From the Desperate Living page below, list every genre given for the film.
[Opening Source text section]
Desperate Living Page #5

Synopsis: A rich housewife murders her husband with the help of her overweight maid, and the two go on the run, ending up in Mortville, a town providing refuge for criminals. They shack up with a lesbian ex-wrestler and her murderess lover, before running into the tyrannical Queen Carlotta, ruler of Mortville...
Genre: Comedy, Crime, Fantasy
Director(s): John Waters
Production: WARNER BROTHERS PICTURES
 
IMDB:
7.2
Rotten Tomatoes:
70%
Year:
1977
90 min
864 Views


- Oh, no!

- Come on!

- Leave me alone!

- It won't hurt.

- Just leave me alone!

- Come on!

No! Go away!

- We'll have a good time.

- Leave me alone! Stop!

- I wanna...

- Go away!

- Leave me alone!

- Freak.

Please, just go away.

Oh, God! Please just go away!

Just leave me alone!

Oh, God! No!
[Closing Source text section]
[Opening Information given section]
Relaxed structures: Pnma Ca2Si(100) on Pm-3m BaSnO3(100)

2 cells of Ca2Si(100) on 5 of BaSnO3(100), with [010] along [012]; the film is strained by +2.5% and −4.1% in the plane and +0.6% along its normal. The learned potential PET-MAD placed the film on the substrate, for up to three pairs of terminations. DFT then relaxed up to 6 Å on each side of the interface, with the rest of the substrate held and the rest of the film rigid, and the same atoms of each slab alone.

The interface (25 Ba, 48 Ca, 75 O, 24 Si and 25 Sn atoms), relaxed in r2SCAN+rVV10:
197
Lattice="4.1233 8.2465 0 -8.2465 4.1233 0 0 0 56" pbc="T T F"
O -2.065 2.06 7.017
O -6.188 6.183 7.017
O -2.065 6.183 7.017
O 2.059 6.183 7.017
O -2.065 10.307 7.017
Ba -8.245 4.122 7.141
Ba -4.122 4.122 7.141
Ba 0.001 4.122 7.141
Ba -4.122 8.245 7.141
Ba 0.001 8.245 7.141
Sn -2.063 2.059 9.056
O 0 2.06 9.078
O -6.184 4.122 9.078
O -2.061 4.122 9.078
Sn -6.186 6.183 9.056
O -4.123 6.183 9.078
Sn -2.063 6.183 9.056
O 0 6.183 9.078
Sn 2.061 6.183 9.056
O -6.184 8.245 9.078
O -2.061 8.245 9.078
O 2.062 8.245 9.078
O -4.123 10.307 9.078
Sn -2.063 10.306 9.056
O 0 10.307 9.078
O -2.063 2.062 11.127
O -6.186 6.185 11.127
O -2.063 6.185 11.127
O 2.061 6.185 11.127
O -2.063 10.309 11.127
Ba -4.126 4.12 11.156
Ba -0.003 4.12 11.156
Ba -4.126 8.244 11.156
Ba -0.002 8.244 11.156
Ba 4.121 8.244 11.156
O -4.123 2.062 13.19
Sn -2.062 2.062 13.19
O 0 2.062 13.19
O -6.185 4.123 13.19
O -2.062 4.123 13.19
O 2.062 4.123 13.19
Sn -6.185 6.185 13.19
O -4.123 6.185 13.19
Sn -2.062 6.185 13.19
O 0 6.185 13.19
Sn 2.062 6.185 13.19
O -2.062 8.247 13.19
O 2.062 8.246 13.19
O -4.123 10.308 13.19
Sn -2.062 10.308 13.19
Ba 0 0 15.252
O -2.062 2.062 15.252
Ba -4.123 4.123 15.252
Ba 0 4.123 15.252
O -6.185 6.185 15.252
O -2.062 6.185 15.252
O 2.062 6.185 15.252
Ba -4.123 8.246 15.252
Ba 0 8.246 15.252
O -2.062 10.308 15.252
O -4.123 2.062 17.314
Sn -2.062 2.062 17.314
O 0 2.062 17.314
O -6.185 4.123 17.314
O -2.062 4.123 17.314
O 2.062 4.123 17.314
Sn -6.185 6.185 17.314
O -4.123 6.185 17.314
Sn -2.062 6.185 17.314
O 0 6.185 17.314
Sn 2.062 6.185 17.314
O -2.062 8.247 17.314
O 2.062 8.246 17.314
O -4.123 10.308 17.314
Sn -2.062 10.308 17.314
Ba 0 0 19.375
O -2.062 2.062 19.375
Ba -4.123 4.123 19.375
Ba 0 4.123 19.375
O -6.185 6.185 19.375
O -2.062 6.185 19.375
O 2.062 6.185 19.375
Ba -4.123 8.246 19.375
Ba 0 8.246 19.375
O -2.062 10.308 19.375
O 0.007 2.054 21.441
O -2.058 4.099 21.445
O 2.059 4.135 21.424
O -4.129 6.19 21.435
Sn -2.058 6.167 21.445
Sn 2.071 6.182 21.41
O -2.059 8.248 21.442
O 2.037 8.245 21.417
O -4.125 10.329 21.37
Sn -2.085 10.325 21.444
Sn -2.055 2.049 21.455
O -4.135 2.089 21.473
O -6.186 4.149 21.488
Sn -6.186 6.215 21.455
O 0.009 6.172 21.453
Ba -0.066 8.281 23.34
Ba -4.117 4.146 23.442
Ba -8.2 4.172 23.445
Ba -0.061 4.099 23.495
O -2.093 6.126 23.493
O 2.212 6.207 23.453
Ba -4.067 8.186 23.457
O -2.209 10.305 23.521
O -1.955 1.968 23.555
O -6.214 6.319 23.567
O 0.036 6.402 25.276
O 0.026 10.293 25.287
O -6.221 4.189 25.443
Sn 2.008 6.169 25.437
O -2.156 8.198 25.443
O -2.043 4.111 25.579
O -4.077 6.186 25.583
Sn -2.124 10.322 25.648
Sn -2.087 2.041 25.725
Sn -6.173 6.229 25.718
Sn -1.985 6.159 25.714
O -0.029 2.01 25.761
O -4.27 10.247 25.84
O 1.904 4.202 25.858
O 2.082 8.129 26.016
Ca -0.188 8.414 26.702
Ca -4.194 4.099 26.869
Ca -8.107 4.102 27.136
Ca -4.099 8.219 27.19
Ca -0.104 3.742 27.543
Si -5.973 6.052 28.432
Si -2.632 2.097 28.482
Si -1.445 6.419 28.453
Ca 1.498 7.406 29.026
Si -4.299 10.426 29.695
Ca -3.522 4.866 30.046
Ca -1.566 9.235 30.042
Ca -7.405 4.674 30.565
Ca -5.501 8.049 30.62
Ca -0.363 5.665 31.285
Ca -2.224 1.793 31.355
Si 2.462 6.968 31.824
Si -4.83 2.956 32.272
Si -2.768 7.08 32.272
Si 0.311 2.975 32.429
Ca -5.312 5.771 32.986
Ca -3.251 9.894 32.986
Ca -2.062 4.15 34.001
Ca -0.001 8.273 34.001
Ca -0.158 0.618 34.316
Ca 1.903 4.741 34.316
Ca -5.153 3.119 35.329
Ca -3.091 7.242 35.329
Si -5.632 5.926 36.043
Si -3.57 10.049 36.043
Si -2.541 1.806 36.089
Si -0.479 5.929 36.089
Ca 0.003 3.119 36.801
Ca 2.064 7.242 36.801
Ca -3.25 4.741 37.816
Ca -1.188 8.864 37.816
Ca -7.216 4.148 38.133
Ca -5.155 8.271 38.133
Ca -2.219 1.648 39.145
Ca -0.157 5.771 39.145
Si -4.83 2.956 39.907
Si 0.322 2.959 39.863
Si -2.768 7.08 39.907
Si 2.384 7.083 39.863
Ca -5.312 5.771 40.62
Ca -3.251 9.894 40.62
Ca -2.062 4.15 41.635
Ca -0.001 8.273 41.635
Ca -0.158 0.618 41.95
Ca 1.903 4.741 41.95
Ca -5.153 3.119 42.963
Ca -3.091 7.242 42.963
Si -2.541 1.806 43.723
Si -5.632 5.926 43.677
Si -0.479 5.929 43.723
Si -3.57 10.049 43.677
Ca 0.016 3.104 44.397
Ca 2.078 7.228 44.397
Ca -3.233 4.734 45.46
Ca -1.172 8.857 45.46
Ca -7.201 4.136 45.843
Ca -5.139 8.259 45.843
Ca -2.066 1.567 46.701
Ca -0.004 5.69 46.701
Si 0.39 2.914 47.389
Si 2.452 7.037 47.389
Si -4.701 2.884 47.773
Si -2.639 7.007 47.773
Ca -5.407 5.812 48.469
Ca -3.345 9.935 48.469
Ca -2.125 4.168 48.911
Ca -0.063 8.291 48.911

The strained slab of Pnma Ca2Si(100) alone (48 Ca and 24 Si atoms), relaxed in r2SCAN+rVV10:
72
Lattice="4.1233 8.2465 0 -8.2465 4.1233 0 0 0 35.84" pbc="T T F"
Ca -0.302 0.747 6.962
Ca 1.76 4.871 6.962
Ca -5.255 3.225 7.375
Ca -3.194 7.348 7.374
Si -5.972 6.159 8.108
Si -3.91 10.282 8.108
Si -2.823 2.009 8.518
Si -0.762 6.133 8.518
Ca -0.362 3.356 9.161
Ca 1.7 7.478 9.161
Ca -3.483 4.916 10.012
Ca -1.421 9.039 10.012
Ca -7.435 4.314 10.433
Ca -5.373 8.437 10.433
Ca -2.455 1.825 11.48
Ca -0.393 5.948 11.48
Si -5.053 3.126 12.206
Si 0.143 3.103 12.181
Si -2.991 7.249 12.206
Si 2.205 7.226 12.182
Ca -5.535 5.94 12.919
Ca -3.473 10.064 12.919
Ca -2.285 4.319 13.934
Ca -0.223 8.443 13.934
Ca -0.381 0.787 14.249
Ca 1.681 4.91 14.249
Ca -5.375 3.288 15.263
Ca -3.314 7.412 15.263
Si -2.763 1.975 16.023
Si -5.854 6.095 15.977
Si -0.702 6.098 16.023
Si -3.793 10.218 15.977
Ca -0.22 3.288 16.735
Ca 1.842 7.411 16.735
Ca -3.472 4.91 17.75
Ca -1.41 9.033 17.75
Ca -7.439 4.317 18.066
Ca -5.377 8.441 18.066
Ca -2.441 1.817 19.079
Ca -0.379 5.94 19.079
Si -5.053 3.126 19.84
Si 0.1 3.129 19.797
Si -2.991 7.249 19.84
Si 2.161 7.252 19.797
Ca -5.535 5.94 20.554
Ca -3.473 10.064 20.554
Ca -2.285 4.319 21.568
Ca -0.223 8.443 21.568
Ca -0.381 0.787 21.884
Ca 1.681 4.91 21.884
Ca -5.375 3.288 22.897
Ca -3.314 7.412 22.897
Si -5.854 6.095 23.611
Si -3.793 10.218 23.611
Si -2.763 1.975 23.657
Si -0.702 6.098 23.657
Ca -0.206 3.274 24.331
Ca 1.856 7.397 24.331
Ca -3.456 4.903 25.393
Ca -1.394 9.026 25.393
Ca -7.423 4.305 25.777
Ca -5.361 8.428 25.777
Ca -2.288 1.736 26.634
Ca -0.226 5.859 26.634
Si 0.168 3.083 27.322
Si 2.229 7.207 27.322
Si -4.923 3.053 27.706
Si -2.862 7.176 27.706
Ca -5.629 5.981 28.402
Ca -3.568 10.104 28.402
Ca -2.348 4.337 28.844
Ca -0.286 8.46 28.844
[Closing Information given section]
[Opening Information given section]
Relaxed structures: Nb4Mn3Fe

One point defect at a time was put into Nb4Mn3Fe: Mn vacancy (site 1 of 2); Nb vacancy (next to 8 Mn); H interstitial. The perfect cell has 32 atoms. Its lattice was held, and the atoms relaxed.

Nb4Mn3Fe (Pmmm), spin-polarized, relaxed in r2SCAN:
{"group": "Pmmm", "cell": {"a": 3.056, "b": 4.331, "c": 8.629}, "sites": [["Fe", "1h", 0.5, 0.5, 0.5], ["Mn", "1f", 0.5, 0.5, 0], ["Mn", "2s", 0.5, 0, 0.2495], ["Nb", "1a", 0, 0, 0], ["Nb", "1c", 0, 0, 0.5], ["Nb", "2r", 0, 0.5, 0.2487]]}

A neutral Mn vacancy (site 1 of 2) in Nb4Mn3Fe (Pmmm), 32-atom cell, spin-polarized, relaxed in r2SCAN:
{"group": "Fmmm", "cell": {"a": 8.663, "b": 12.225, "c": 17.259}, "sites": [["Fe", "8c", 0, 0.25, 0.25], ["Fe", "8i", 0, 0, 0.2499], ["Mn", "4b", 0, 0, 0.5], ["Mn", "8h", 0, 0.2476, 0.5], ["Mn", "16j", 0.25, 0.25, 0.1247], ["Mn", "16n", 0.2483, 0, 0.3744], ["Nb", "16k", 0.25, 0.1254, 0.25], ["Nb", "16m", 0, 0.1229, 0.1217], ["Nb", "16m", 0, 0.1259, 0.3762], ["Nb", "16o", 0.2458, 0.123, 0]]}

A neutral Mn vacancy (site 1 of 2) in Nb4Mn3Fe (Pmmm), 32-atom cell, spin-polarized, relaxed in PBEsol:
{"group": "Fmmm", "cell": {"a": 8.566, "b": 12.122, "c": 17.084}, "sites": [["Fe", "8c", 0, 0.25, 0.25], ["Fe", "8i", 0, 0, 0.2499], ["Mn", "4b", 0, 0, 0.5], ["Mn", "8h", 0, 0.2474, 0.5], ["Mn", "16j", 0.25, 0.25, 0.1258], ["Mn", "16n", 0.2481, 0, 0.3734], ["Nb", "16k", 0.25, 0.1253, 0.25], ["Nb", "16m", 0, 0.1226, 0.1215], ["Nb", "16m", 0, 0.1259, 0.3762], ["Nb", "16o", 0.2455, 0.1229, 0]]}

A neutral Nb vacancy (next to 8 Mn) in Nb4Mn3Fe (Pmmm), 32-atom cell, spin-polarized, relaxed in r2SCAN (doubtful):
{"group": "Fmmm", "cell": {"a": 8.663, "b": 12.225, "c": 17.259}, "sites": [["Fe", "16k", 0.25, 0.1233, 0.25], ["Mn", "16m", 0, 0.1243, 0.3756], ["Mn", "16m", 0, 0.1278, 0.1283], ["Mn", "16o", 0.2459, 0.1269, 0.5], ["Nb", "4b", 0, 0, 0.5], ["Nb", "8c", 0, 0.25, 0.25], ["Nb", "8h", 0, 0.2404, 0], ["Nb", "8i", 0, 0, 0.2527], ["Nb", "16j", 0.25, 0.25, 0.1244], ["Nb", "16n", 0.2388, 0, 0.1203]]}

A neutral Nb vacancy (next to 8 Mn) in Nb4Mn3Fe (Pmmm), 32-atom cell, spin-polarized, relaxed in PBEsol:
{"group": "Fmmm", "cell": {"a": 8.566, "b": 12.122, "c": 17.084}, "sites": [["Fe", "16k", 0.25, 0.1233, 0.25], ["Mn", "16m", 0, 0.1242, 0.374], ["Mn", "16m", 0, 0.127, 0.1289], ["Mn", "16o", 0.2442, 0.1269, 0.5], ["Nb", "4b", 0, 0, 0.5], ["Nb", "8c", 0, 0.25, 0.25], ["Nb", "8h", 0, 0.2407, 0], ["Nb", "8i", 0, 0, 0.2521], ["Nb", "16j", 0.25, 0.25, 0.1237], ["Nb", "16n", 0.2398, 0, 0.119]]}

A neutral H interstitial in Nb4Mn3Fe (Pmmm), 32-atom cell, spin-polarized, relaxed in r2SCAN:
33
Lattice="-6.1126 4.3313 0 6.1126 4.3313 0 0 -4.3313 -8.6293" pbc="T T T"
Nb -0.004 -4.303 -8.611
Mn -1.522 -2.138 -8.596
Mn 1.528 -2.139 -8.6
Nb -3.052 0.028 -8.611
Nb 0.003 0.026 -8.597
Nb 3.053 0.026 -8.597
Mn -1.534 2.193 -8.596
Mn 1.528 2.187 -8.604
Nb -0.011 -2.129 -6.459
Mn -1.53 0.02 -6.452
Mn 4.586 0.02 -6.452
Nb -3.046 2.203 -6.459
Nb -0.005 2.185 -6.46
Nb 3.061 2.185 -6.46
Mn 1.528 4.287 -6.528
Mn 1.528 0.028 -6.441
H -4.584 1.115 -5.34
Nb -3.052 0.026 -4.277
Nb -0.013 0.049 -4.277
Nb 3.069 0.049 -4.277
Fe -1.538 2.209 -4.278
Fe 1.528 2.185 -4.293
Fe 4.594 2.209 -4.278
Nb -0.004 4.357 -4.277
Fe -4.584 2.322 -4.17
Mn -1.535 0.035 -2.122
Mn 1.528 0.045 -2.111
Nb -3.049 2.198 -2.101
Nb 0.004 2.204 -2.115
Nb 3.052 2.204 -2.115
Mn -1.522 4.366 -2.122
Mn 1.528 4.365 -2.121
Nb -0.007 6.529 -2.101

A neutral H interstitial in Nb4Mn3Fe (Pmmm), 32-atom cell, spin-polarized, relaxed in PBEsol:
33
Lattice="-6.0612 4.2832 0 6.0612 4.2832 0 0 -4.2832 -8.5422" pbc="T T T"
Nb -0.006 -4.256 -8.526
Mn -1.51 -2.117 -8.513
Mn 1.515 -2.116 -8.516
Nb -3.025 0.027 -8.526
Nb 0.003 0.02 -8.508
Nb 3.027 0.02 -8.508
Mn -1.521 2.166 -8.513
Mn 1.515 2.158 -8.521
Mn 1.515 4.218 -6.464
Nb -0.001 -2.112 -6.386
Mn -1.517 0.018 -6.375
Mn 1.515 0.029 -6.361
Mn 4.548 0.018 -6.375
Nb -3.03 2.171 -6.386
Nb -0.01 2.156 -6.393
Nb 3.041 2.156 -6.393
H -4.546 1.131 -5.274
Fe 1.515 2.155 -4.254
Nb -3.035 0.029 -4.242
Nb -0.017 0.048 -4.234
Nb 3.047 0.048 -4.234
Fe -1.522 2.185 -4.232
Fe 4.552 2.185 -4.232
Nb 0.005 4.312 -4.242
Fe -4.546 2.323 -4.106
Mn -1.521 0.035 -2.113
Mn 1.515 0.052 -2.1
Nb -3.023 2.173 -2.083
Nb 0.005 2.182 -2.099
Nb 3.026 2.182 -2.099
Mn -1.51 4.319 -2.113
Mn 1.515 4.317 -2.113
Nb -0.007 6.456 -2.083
[Closing Information given section]
#### Exercise response
Comedy, Crime, Fantasy